**TASK BRIEF**
Print nothing but the lines below starting at the line that holds "B -0.387 2.838 13.097" and ending at the line that holds "B 0.359 0.233 8.035", including both, each exactly as written.

**MATERIAL TO PROCESS**
Relaxed structures: AlBNSb

Films of AlBNSb with (11-20) faces were cut to different thicknesses. Each has the bulk's composition, and bare surfaces. Indices refer to the conventional cell of the ordered crystal (R3m). The in-plane lattice was held at the bulk's, and all atoms relaxed.

The (11-20) surface of AlBNSb (R3m), 5.1 Å film, relaxed in PBEsol (VASP):
12
Lattice="6.1032 0.0062 0 -1.8945 5.5673 0 0 0 16.3974" pbc="T T F"
Sb 5.396 0.683 6.078
B -0.478 2.844 6.696
N 0.752 3.513 6.72
Al 0.985 5.361 6.8
B 0.313 0.274 8.199
N 1.811 0.705 8.199
Al 1.625 2.66 8.199
Sb 4.09 3.602 8.199
Al 0.985 5.361 9.598
B -0.478 2.844 9.701
N 0.752 3.513 9.678
Sb 5.396 0.683 10.319

The (11-20) surface of AlBNSb (R3m), 6.8 Å film, relaxed in PBEsol (VASP):
16
Lattice="6.1032 0.0062 0 -1.8945 5.5673 0 0 0 18.0961" pbc="T T F"
Sb 5.412 0.726 5.94
B -0.45 2.816 6.744
N 0.783 3.513 6.861
Al 1.092 5.354 6.928
B 0.303 0.245 8.04
N 1.797 0.654 8.191
Sb 4.147 3.586 8.218
Al 1.646 2.613 8.256
Al 0.699 5.396 9.841
Sb 5.095 0.802 9.878
N 0.85 3.437 9.905
B -0.645 3.029 10.056
N 1.73 0.73 11.235
Al 2.039 2.57 11.168
B 0.497 0.033 11.352
Sb 4.465 3.51 12.156

The (11-20) surface of AlBNSb (R3m), 8.5 Å film, relaxed in PBEsol (VASP):
20
Lattice="6.1032 0.0062 0 -1.8945 5.5673 0 0 0 19.7948" pbc="T T F"
Sb 5.47 0.712 5.987
B -0.387 2.838 6.698
N 0.835 3.526 6.867
Al 1.139 5.368 6.994
B 0.323 0.229 8.088
Sb 4.144 3.572 8.087
N 1.817 0.658 8.286
Al 1.659 2.625 8.299
Sb 5.117 0.756 9.897
B -0.69 2.983 9.897
N 0.804 3.383 9.897
Al 0.65 5.373 9.897
N 1.817 0.658 11.508
Al 1.659 2.625 11.496
B 0.323 0.229 11.707
Sb 4.144 3.572 11.708
Al 1.139 5.368 12.8
N 0.835 3.526 12.928
B -0.387 2.838 13.097
Sb 5.47 0.712 13.808

The (11-20) surface of AlBNSb (R3m), 10.2 Å film, relaxed in PBEsol (VASP):
24
Lattice="6.1032 0.0062 0 -1.8945 5.5673 0 0 0 21.4935" pbc="T T F"
Sb 5.508 0.72 5.94
B -0.344 2.82 6.721
N 0.863 3.526 6.924
Al 1.173 5.373 7.019
B 0.359 0.233 8.035
Sb 4.175 3.577 8.093
N 1.839 0.662 8.307
Al 1.695 2.63 8.357
Sb 5.105 0.754 9.784
B -0.69 2.974 9.918
Al 0.651 5.383 9.939
N 0.815 3.391 9.97
N 1.763 0.608 11.524
B 0.257 0.19 11.576
Al 1.598 2.599 11.555
Sb 4.158 3.538 11.71
Al 0.748 5.414 13.137
N 0.891 3.446 13.187
Sb 5.122 0.793 13.4
B -0.588 3.017 13.458
Al 2.121 2.59 14.475
N 1.811 0.743 14.569
B 0.603 0.036 14.772
Sb 4.56 3.504 15.554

**WORKED SOLUTION**
B -0.387 2.838 13.097
Sb 5.47 0.712 13.808

The (11-20) surface of AlBNSb (R3m), 10.2 Å film, relaxed in PBEsol (VASP):
24
Lattice="6.1032 0.0062 0 -1.8945 5.5673 0 0 0 21.4935" pbc="T T F"
Sb 5.508 0.72 5.94
B -0.344 2.82 6.721
N 0.863 3.526 6.924
Al 1.173 5.373 7.019
B 0.359 0.233 8.035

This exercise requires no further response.